Monday, Jun. 08, 1981

A New Coal Pact

Voting again in the pits

Strikes are nothing new to the 160,000 members of the United Mine Workers of America--and neither are contract settlements that come unstuck at the last moment. Such was the fate two months ago of U.M.W. Leader Sam Church Jr.'s first effort to win a new three-year work contract. Soon after negotiators initialed the proposed pact, workers voted thumbs down on ratification by a 2-to-1 majority.

Last week the prospects for an end to the 64-day strike suddenly brightened. Exhausted from ten hours of bargaining, Church emerged from a suite in Washington's Capital Hilton Hotel and announced that a new deal had been reached with the Bituminous Coal Operators Association, which represents 130 leading soft-coal mineowners. Said Church: "I finally made it; we have a contract." Asked if the U.M.W.'s membership would ratify the proposed pact, the union boss gamely ventured, "I think so."

Later in the day the U.M.W.'s 39-member bargaining council gave its unanimous approval to the contract, a necessary prerequisite to submitting the deal to the union's rank and file. That step is expected to take place later this week.

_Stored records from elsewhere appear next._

Computed values

compound  space group  case  theory  remark  result  measured
Lu<sub>3</sub>BiN  Pm-3m  -  PBE  -  ρ 11.76 g/cm^3; E<sub>compound</sub> − E<sub>competing</sub> phases 208 meV/atom; atomization energy per atom 4.86 eV per atom; DOS at the Fermi level 0.98 per eV per atom  -
RbNaCu<sub>2</sub>O<sub>4</sub>  P2<sub>1</sub>/m  -  r2SCAN+rVV10  -  mean atomic volume 15.6 Å3/atom  -
Co<sub>2</sub>ZrGe  Fm-3m  -  r2SCAN  -  ρ 8.51 g/cm^3; atomization energy per atom 5.18 eV per atom; DOS at the Fermi level 0.183 per eV per atom  -
HeAl<sub>2</sub>F<sub>6</sub>  Fd-3m  start: r²SCAN  GW (G0W0 from r2SCAN)  -  calculated E<sub>gap</sub> 14.44 eV  -
Ca<sub>2</sub>La<sub>2</sub>C  R-3m  -  r2SCAN+rVV10  -  ρ 3.73 g/cm^3; atomization energy per atom 4.23 eV per atom; DOS at the Fermi level 0.83 per eV per atom  -
GdLuO<sub>2</sub>Te  Cmce  -  r2SCAN  -  E<sub>form</sub> -3.17 eV per atom  -
Li<sub>2</sub>MgMnN<sub>2</sub>  P4/nmm  -  r2SCAN  -  mean atomic volume 10.6 Å3/atom  -
CoCrO(PO<sub>4</sub>)  Imma  -  r2SCAN+U  -  ρ 4.22 g/cm^3; E<sub>compound</sub> − E<sub>competing</sub> phases 29 meV/atom  -
Ti<sub>2</sub>Cu<sub>2</sub>Be<sub>15</sub>  R-3m  -  PET-MAD corrected by r2SCAN  -  latent heat of fusion per unit volume of the cold crystal 4.10 kJ/cm³  -
NaUSn<sub>6</sub>  Fm-3m  -  PBE  -  largest local moment 2.01 Bohr magnetons; J<sub>s</sub> 0.00 T; magnitude of the spin polarization at the Fermi level 0.0 %; energy of the lowest non-ferromagnetic order relative to the ferromagnetic state -30 meV per magnetic atom  -
SrMg<sub>2</sub>Bi<sub>2</sub>  P-3m1  -  r2SCAN  -  mean atomic volume 32.0 Å3/atom  -
Mn<sub>5</sub>O<sub>8</sub>  C2/m  -  a learned potential, harmonic, on a structure that the potential relaxed and DFT didn't  -  frequency of the softest zone-centre optic mode with a machine-learning interatomic potential (negative when imaginary) 180 1/cm; maximum phonon frequency at Γ from a machine-learned interatomic potential (no NAC) 668 1/cm; phonon ω<sub>min</sub> over cell-doubling q (ML potential, < 0 if imaginary) 62 1/cm; most negative phonon frequency (MLIP, 0 if no imaginary modes) 0 1/cm; MLIP maximum phonon frequency 688 1/cm; average phonon frequency from a machine-learning interatomic potential 396 1/cm  -
Na<sub>2</sub>C<sub>2</sub>O<sub>4</sub>  Immm  -  HSE06  -  mean atomic volume 12.3 Å3/atom  Na2C2O4 (P21/c): volume = 11.71 Å³/atom (140 K, diffraction)
Nb<sub>2</sub>Br<sub>7</sub>F<sub>3</sub>  C2  -  r2SCAN+rVV10  -  mean atomic volume 28.2 Å3/atom  -
MoReFeB<sub>2</sub>  Cmmm  -  PBE  -  E<sub>form</sub> -0.34 eV per atom  -
ordered MnIn<sub>0.25</sub>Al<sub>0.75</sub>  Pmmm  -  r2SCAN  -  ρ 5.74 g/cm^3; E<sub>compound</sub> − E<sub>competing</sub> phases 33 meV/atom; atomization energy per atom 3.48 eV per atom; DOS at the Fermi level 0.42 per eV per atom  -
RbLuTa2O7  R3  -  r2SCAN  -  E<sub>form</sub> -3.06 eV per atom  -
LaFeI<sub>5</sub>Br  P1  -  r2SCAN+U+rVV10  -  ρ 4.75 g/cm^3; E<sub>compound</sub> − E<sub>competing</sub> phases 115 meV/atom  -
CaLu2S4  Pnma  -  HSE06  -  calculated direct band gap 2.66 eV; ρ 5.22 g/cm^3; E<sub>compound</sub> − E<sub>competing</sub> phases 75 meV/atom  density = 5.41 g/cm³ (orthorhombic)
BeSiO3  Ama2  -  r2SCAN0  -  magnetic moment per atom 0.00 μ_B/atom  -
Mn<sub>2</sub>GeO<sub>4</sub>  I-42d  -  a study of an altermagnet's splitting in HSE06 (with PBEsol's k-mesh correction)  from a coarse k-mesh  average altermagnetic spin splitting (HSE06) 0.032 eV  -
FeAl<sub>2</sub>B<sub>2</sub>  Fmmm  -  r2SCAN  -  ρ 4.10 g/cm^3; E<sub>compound</sub> − E<sub>competing</sub> phases 380 meV/atom; atomization energy per atom 4.66 eV per atom; DOS at the Fermi level 0.28 per eV per atom  -
Nd3CoNi2Ga3  P-6  -  PBE  -  shear modulus 23.7 GPa; elastic modulus (E) 65 GPa  -
NaFeO3  Pm-3m  -  r2SCAN  -  E<sub>form</sub> -1.34 eV per atom  -
LiRaSF  P4/nmm  -  r2SCAN  -  E<sub>form</sub> -2.68 eV per atom  -
K<sub>2</sub>MnPdF<sub>6</sub>  I4/mmm  -  r2SCAN+U  -  magnetic moment per atom 0.00 μ_B/atom  -
Ba<sub>2</sub>PtH<sub>2</sub>  I4/mmm  -  HSE06  -  calculated direct band gap 1.81 eV  -
Tl<sub>2</sub>Hf<sub>3</sub>Se<sub>4</sub>Br<sub>6</sub>  R-3  -  HSE06  -  calculated direct band gap 1.24 eV  -
KVO<sub>3</sub>  C2/c  -  HSE06  -  calculated E<sub>gap</sub> 4.31 eV  KVO3 (Pbcm): band gap = 3.1 eV (powder, 295 K, diffuse reflectance)
tetragonal CsAuCl3 perovskite  I4/mmm  -  r2SCAN  -  ρ 4.74 g/cm^3; E<sub>compound</sub> − E<sub>competing</sub> phases -21 meV/atom; atomization energy per atom 2.87 eV per atom  -
Sr<sub>2</sub>CuPdO<sub>4</sub>  P2<sub>1</sub>/m  -  r2SCAN  -  E<sub>form</sub> -1.86 eV per atom  -
fluoborite (Mg<sub>3</sub>(BO<sub>3</sub>)F<sub>3</sub>)  -  -  PBE  -  mean atomic volume 10.8 Å3/atom  volume = 10.41 Å³/atom (diffraction)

Wages were never much of an issue in the initial walkout in March, although the new contract sweetens the deal to 38% over three years and four months, as compared with 36% for a flat three years in the first contract. The most important question was a proposed change in the longstanding policy that required the coal companies to make royalty payments into union health and retirement funds when they bought nonunion coal. The union leadership's decision to drop that provision in the first contract had been the basis for the rank and file's rejection of the deal. The B.C.O.A. has now agreed to resume and even Increase the payments. Mineowners also retreated on another point of contention in the March pact: refusing to limit the use of nonunion workers at the mines by company subcontractors. Having reached agreement with the operators, Church set out to talk with his workers. Said he: "Like Willie Nelson, I'm going on the road again." First stop: Birmingham.